STAY IN THE PRESENT MOMENT
If you have ever had the opportunity of making the Ignatian Exercises, one of the instructions given for the Third Week, the period of praying the passion and death of Jesus, is to stay in the present moment. We, knowing the story with hindsight, can easily skip what it was really like to live through these terrible events, without any idea or hope of how it would end. Many of those surrounding Jesus had expectations of an overthrow of the existing system. So, what were they experiencing, when all those hopes came crashing down around them on Good Friday?
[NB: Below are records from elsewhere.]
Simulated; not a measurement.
{"formula": "OsBr5", "space_group": "P-1", "property": "effective masses", "method": {"name": "r²SCAN+rVV10 without spin–orbit coupling or phonons, as the bare bands' conductivity masses, averaged over each edge's carriers at 300 K", "program": "The DFT code and BoltzTraP2 26.3.1"}, "notes": ["A carrier's mass is the harmonic mean over directions.", "The distance to the next band is the least at one k-point, among the states within 0.1 eV of the edge.", "Spin–orbit coupling on its heavy atoms can change the masses markedly.", "The moments are held in their order, which a real crystal may have lost at 300 K. Another order, even of nearly the same energy, can halve or double a heavy mass.", "The remaining notes are on the crystal's structure and ground state.", "Without a U, the gap in r²SCAN+rVV10 of a compound with moments on an open d shell can be several times too narrow.", "With spin–orbit coupling a gap in r²SCAN+rVV10 is usually too narrow, so it needn't be nearer the real one than the gap without.", "The magnetic orders were compared without spin–orbit coupling, which is strong on Os, and can change which is lowest.", "r²SCAN+rVV10 can choose the wrong magnetic order, or give one to a crystal that really has none."], "caution": "Some of these results are doubtful; see the notes after them.", "structure": {"cell": {"a": 6.345, "b": 6.928, "c": 9.361, "alpha": 109, "beta": 90.65, "gamma": 116.96}, "sites": [["Os", "2i", 0.1038, 0.2128, 0.2154], ["Br", "2i", 0.0741, 0.8132, 0.5636], ["Br", "2i", 0.1205, 0.6117, 0.8484], ["Br", "2i", 0.2509, 0.1891, 0.9556], ["Br", "2i", 0.3158, 0.0121, 0.255], ["Br", "2i", 0.4539, 0.5852, 0.3389]], "relaxed_in": "r²SCAN+rVV10", "starting_structure": "a calculated one from the Open Quantum Materials Database"}, "values": {"electron_mass_mₑ": 6.5, "electron_masses_by_direction_mₑ": {"along [110]": 2.6, "at 7° from [011]": 21, "at 20° from [1−11]": 41}, "electron_density_of_states_mass_mₑ": 8.2, "effective_density_of_conduction_states_at_300_K_per_cm3": 5.8e+20, "distance_to_the_next_conduction_band_of_its_spin_eV": 0.0, "hole_mass_mₑ": 3.1, "hole_masses_by_direction_mₑ": {"at 16° from b": 2.1, "at 26° from [110]": 3.4, "at 16° from the normal to the ab plane": 5.5}, "hole_density_of_states_mass_mₑ": 5.0, "effective_density_of_valence_states_at_300_K_per_cm3": 2.8e+20, "distance_to_the_next_valence_band_of_its_spin_eV": 0.0}, "ground_state": {"method": "r²SCAN+rVV10", "program": "dft", "energy_above_hull_meV_per_atom": 0, "magnetic_order": "antiferromagnetic"}, "notes_on_the_results": {"notes": ["The gap of these bands, 0.61 eV, is well under HSE06's, 1.35, so their edges may be other states than the real ones, or have other shapes.", "The magnetic cell is twice as large as the crystal's primitive cell. That folds the bands, so the next band can be the same one, brought from another wavevector.", "The remaining notes are on the crystal's structure and ground state.", "A non-collinear magnetic order, of which none was calculated, is likely to be lower."], "on_the_method": {"known_error": "We have no test on magnets or on crystals of molecules or on bands as narrow as its electrons' and holes', whose masses depend strongly on the functional, and whose real carriers often hop as small polarons."}}, "run_times": {"this_property": ["r²SCAN+rVV10 single point with band energies, 7 runs (24 atoms, 72 k-points, spin-polarised): from 38 s (bands at 2 k-points) to 2.6 min (bands at 320 k-points) on 16 vCPUs (Intel Xeon), summing to 12 min.", "BoltzTraP2, band interpolation and Boltzmann transport (24 atoms, 26 bands, 636 irreducible k-points): 43 s on 4 vCPUs (AMD EPYC).", "Together these used 3.3 vCPU-hours."]}}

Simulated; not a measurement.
{"formula": "GaGeTe", "space_group": "R-3m", "property": "orbital make-up of the electronic states", "method": {"name": "r²SCAN+rVV10, with Löwdin's projections of the states", "program": "our DFT code", "known_error": "In our tests on 61 crystals, our DFT code and VASP agreed within 0.05 eV on a centre and 1 point on a share nine times in ten, but another choice of orbitals often changes a share by 10 to 60% of itself, and typically moves a centre by 0.1 eV, or by 0.3 for an early metal's d and 0.7 for a metal's p."}, "notes": ["Our DFT code projects the states on free atoms' orbitals, made orthogonal by Löwdin's method, and our own script averages over energy, so counts and shares are approximate.", "A shell's centre is the mean energy of the middle 80% of its filled states, over all its element's atoms, and its marks are the means around their 10% and 90% points. Its count includes its share of the bonds, so a formally empty shell has one too.", "Energies are from the valence-band top, and states are counted down to −17 eV. A shell may have gaps between its marks, so its centre is a mean and needn't be a level. Weight in a distant band can pull a mark far out, and the centre too.", "The shares of the highest filled and the lowest empty state are means over any states that are degenerate with them. Those within 0.3 eV can differ, since a flatter band nearby can outweigh that state.", "The rest of the states lies in shells that aren't named, such as most elements' outer s, or in no orbital, as between the atoms.", "These states are calculated without spin–orbit coupling, which would split Te 5p.", "The remaining notes are on the crystal's structure and ground state.", "Without spin–orbit coupling, a narrow gap in r²SCAN+rVV10 of a compound of Sb, Te, Hg or Tl can be too wide as well as too narrow."], "structure": {"cell": {"a": 4.05, "c": 35.077}, "sites": [["Ga", "6c", 0, 0, 0.2472], ["Ge", "6c", 0, 0, 0.178], ["Te", "6c", 0, 0, 0.3835]], "relaxed_in": "r²SCAN+rVV10", "starting_structure": "a calculated one from the Materials Project"}, "values": {"filled_shells": {"Ga 4s": {"electrons_per_atom": 1.2, "centre_eV": -7.33, "lower_mark_eV": -12.3, "upper_mark_eV": -3.8}, "Ga 4p": {"electrons_per_atom": 1.9, "centre_eV": null, "lower_mark_eV": null, "upper_mark_eV": -2.0}, "Ge 4s": {"electrons_per_atom": 1.3, "centre_eV": -9.28, "lower_mark_eV": -11.7, "upper_mark_eV": -5.1}, "Ge 4p": {"electrons_per_atom": 2.7, "centre_eV": -3.63, "lower_mark_eV": null, "upper_mark_eV": -1.4}, "Te 5s": {"electrons_per_atom": 1.7, "centre_eV": -11.7, "lower_mark_eV": -12.9, "upper_mark_eV": -6.7}, "Te 5p": {"electrons_per_atom": 4.2, "centre_eV": -3.29, "lower_mark_eV": -6.5, "upper_mark_eV": -1.6}}, "shares_within_0.3_eV_of_the_valence_band_top_percent": {"Te 5p": 48, "Ge 4p": 32, "Ga 4p": 12, "Ga 4s": 5, "Te 5s": 1, "the rest": 2}, "shares_within_0.3_eV_of_the_conduction_band_bottom_percent": {"Ga 4s": 30, "Te 5p": 27, "Ga 4p": 12, "Ge 4s": 11, "Ge 4p": 10, "Te 5s": 4, "the rest": 7}, "shares_of_the_highest_filled_state_percent": {"Te 5p": 51, "Ge 4p": 31, "Ga 4p": 11, "Ga 4s": 4, "Te 5s": 1, "the rest": 2}, "shares_of_the_lowest_empty_state_percent": {"Ge 4s": 59, "Ge 4p": 29, "Te 5p": 6, "Te 5s": 3, "Ga 4s": 2, "the rest": 1}}, "ground_state": {"method": "r²SCAN+rVV10", "program": "our DFT code", "energy_above_hull_meV_per_atom": 0, "magnetic_order": "none"}, "notes_on_the_results": {"notes": ["Part of Ga 4p lies far down, among the s bands, which pull its lower mark down to −12.0 eV, and can pull its centre too, which comes out at −5.02 eV, so neither is given as a value.", "Part of Ge 4p lies far down, among the s bands, which pull its lower mark down to −8.7 eV, so that isn't given as a value."]}, "run_times": {"this_property": ["Our DFT code, r²SCAN+rVV10 single point with density of states (6 atoms, 9×9×9 k-mesh, 16×16×16 k-mesh for the density of states): 16 s on 16 vCPUs (AMD EPYC)."]}}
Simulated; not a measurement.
{"formula": "Rb4CaMn3F12", "space_group": "Im-3m", "property": "effective masses", "method": {"name": "r²SCAN+U without spin–orbit coupling or phonons, as the bare bands' conductivity masses, averaged over each edge's carriers at 300 K", "program": "The DFT code and BoltzTraP2 26.3.1"}, "notes": ["The distance to the next band is the least at one k-point, among the states within 0.1 eV of the edge.", "The moments are held in their order, which a real crystal may have lost at 300 K. Another order, even of nearly the same energy, can halve or double a heavy mass.", "The calculated cell is nearly 8 copies of a smaller one. That folds the bands, so the next band can be the same one, brought from another wavevector.", "These masses can depend strongly on the U, and with the same U two codes differed by a quarter in one of our tests. Real carriers in such a crystal may hop as small polarons, which are left out.", "The remaining notes are on the crystal's structure and ground state.", "In our tests on five chlorides and bromides, the gap in r²SCAN with a U was up to 1.5 eV too narrow. We have tested no fluoride, whose gap may be several eV too narrow.", "r²SCAN+U can choose the wrong magnetic order, or give one to a crystal that really has none."], "caution": "Some of these results are doubtful; see the notes after them.", "values": {"electron_mass_mₑ": 0.5, "electron_density_of_states_mass_mₑ": 0.5, "effective_density_of_conduction_states_at_300_K_per_cm3": 8.8e+18, "distance_to_the_next_conduction_band_of_its_spin_eV": 1.22, "hole_mass_mₑ": 6.9, "hole_density_of_states_mass_mₑ": 12, "effective_density_of_valence_states_at_300_K_per_cm3": 1.1e+21, "distance_to_the_next_valence_band_of_its_spin_eV": 0.0}, "structure": {"cell": {"a": 8.587}, "sites": [["Rb", "8c", 0.25, 0.25, 0.25], ["Ca", "2a", 0, 0, 0], ["Mn", "6b", 0, 0.5, 0.5], ["F", "12d", 0.25, 0, 0.5], ["F", "12e", 0.2574, 0, 0]], "relaxed_in": "r²SCAN+U (U = 1.7 eV on Mn)", "starting_structure": "a calculated one from the Alexandria database"}, "ground_state": {"method": "r²SCAN+U", "program": "dft", "energy_above_hull_meV_per_atom": 2, "magnetic_order": "antiferromagnetic"}, "notes_on_the_results": {"notes": ["Three bands of one spin meet at the valence top, to within 5 meV."], "on_the_method": {"known_error": "We have no test on magnets or on bands as narrow as its holes', whose masses depend strongly on the functional and the U, and whose real carriers often hop as small polarons."}}, "run_times": {"this_property": ["r²SCAN+U single point with band energies, 5 runs (40 atoms, 54 k-points, spin-polarised): from 37 s (bands at 10 k-points) to 11 min (bands at 320 k-points) on 16 vCPUs (Intel Xeon), summing to 20 min.", "BoltzTraP2, band interpolation and Boltzmann transport (40 atoms, 14 bands, 77 irreducible k-points): 4 s on 4 vCPUs (AMD EPYC).", "Together these used 5.4 vCPU-hours."]}}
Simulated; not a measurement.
{"formula": "LiInTe2", "space_group": "I-42d", "property": "an insulator's band gap by Slater's half-occupation idea, a semilocal stand-in for GW", "method": {"name": "the DFT-1/2 method, starting from the crystal as relaxed in r²SCAN+rVV10", "program": "VASP 6.6.1; Quantum ESPRESSO 7.5 for the free atoms' tabulated potentials", "run_in": "PBEsol-1/2", "in_general": "Ferreira, Marques and Teles's method (2008) adds to PBEsol the change in an atom's potential on losing half an electron, cut off to give the widest gap. It is self-consistent, without spin–orbit coupling. Against Tran and Blaha's measured gaps (2017), ours average 0.3 eV too wide for 32 semiconductors (at worst 1.0), and too narrow for five wide-gap oxides (0.5), seven wide-gap halides (1.0), and copper(I) oxide and halides (0.9). Quantum ESPRESSO's atomic code gives that change in the potential, and VASP the levels. Our own scripts trim the change, add it to the PAW data, choose the shells and radii, and find the band edges.", "caveats": ["Its base functional and its rule for d shells were kept here partly because the alternatives overshot measured gaps further, and this crystal may have been among those compared."]}, "structure": {"cell": {"a": 6.441, "c": 12.598}, "sites": [["Li", "4a", 0, 0, 0], ["In", "4b", 0, 0, 0.5], ["Te", "8d", 0.2422, 0.25, 0.125]], "relaxed_in": "r²SCAN+rVV10", "starting_structure": "a calculated one from the Materials Project"}, "values": {"band_gap_in_PBEsol-1/2_in_eV": 2.35, "excess_of_the_least_direct_gap_over_the_band_gap_in_PBEsol-1/2_in_eV": 0}, "notes_on_the_results": {"notes": ["Band gap in PBEsol-1/2, by VASP, on the structure that r²SCAN+rVV10 gave: 2.35 eV, direct, at Γ.", "In plain PBEsol, the valence top's projection on the atoms' orbitals is 92% Te p. Half an electron was taken from Te 5p.", "The radius was scanned on a coarser k-mesh, where plain PBEsol gives a gap of 1.43 eV. With Te 5p's potential cut off at 1.81, 2.12 and 2.47 Å, the gap is 2.06, 2.32 and 2.29 eV, so 2.25 Å was taken, at the peak of a curve through those.", "With the correction, the projection is 93% Te p at the valence top, and 45% In s, 34% Te p and 19% Te s at the conduction bottom.", "Band gap in r²SCAN+rVV10 itself, by our DFT code in the ground state: 1.93 eV, direct, at Γ."]}, "run_times": {"this_calculation": ["VASP, PBEsol-1/2 ground state and band-edge search, with the coarser runs that choose the correction (8 atoms, 32 k-points): 96 s on 16 vCPUs (AMD EPYC)."]}}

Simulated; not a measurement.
{"formula": "Au3Cd5", "space_group": "I4/mcm", "property": "electric field gradients and quadrupole couplings", "method": {"name": "r²SCAN", "program": "dft", "known_error": "In our tests on 74 crystals, 83 quadrupole couplings of various elements lay typically 10% from the measured ones, and within 25% four times in five, though small ones can be far off."}, "notes": ["The gradients are for atoms at rest. Vzz is the tensor's principal value of largest size. A coupling is the size of eQVzz/h, for the isotope's tabulated quadrupole moment Q (Stone, IAEA, INDC(NDS)-0833, 2021). A site's number counts its element's sites in the structure's order. The gradients are calculated with harder PAW data than usual, which can change the gradients at elements other than Au by about a tenth.", "Spin–orbit coupling is left out, which can move the gradients at and beside Au. In our tests it moved some heavy elements' by next to nothing, and Bi's in Bi₂Se₃ by over half."], "values": {"sites": {"Cd1": {"Vzz_1e21_V_per_m2": -6.4, "asymmetry": 0.0}, "Cd2": {"Vzz_1e21_V_per_m2": -5.91, "asymmetry": 0.48}}}, "structure": {"cell": {"a": 10.8, "c": 5.428}, "sites": [["Au", "4a", 0, 0, 0.25], ["Au", "8h", 0.165, 0.665, 0], ["Cd", "4b", 0, 0.5, 0.25], ["Cd", "16k", 0.0797, 0.2247, 0]], "relaxed_in": "r²SCAN", "starting_structure": "a measured one from the Crystallography Open Database"}, "ground_state": {"method": "r²SCAN", "program": "dft", "energy_above_hull_meV_per_atom": 0, "magnetic_order": "none"}, "notes_on_the_results": {"notes": ["By Löwdin's projections, Au1's d orbitals hold 9.79 electrons, and dxy + dx²−y² − (dxz + dyz)/2 − dz² is +0.04, with z along the axis of Vzz; Au2's d orbitals hold 9.82 electrons, and dxy + dx²−y² − (dxz + dyz)/2 − dz² is +0.02, with z along the axis of Vzz. These counts move charge from anions to cations, so they compare only between sites with like neighbours, and to about 0.03 electron. A positive imbalance makes Vzz more positive, but uneven p orbitals, which aren't counted, often outweigh it.", "At Cd1 and Cd2, a coarser mesh of k-points may change the gradient by up to a quarter, or by 0.04 × 10²¹ V/m² where it is small."]}, "run_times": {"this_property": ["r²SCAN single point with electric field gradients (16 atoms, 648 k-points, 800 eV cutoff): 38 s on 16 vCPUs (AMD EPYC).", "r²SCAN single point with electric field gradients (16 atoms, 320 k-points, 800 eV cutoff): 98 s on 4 vCPUs (AMD EPYC).", "r²SCAN single point (16 atoms, 320 k-points): 76 s on 4 vCPUs (AMD EPYC).", "Together these used 22 vCPU-minutes."]}}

One version of the Exercises suggests imagining Holy Saturday as a day spent with Jesus’ mother Mary, in the home of John. Both would have been exhausted after the previous day’s events. But as often happens after a death, there is also a need to talk. Would Mary have asked about the last days and weeks of Jesus, that she wasn’t present to? Would John have wanted to hear of Jesus’ childhood and early years in Nazareth? Would others have come to offer words of sympathy. Would Peter or any of the other apostles have felt able to show their faces, given their abandonment of Jesus in his final hours? All concerned, wherever they were, would be coping with shock and grief, trying to make sense of why things were in the mess they were. Remember, you stay in the present, with no hope or comprehension of what is to follow.
SO, WHAT DOES IT MEAN TO KEEP VIGIL?
The word ‘vigil’ comes from the Latin ‘to stay alert’. You stay in the present, with no hope or comprehension of what is to follow. Keeping vigil at a bedside, you try to stay alert, not knowing if it will end in recovery or death. As we know, staying alert in times of anxiety and stress is not always easy. Witness the disciples falling asleep in Gethsemane, despite Jesus asking them to stay awake. In this Easter vigil, we keep watch after the death, when all hope has been extinguished. Played out before us in darkness, one spark sets light to a fire, that then illuminates the paschal candle, that in turn lights many other candles. It only needs that one spark. Afterwards we listen to the scripture texts that keep telling us that God always finds a way, whether it is hovering over chaos and bringing life out of darkness or parting the Red Sea for God’s chosen (if perverse) people to escape.
Each Gospel tells its own story of how the women discovered that Jesus was risen from the dead. Luke says that the women discovered first that the body of Jesus was not there. He was ‘conspicuous by his absence’ (as the saying goes), made glaringly obvious by the fact of not being there.
To underline this further, Luke, has the presence of not just one angel but two, asking the simple but profound question, ’Why look among the dead for someone who is alive? He is not here; he has risen.’ The angels go on: ’Remember what he told you…that the Son of Man would be handed over …and rise again on the third day.’
In the same way that the nine readings of the vigil have reminded us of the direction this story was taking, down through the centuries, and as Jesus would remind the disciples on the way to Emmaus, we too need constant reminding. In the words of Bernard Häring: ‘If we live a life of thanksgiving for all that God has already revealed and done…even if God leads us where we did not want to go… [then] for those who put their trust in Christ, everything, even the most insignificant, or the most unpleasant event, becomes a sign of grace and hope, a school of vigilance for the coming of our Lord.’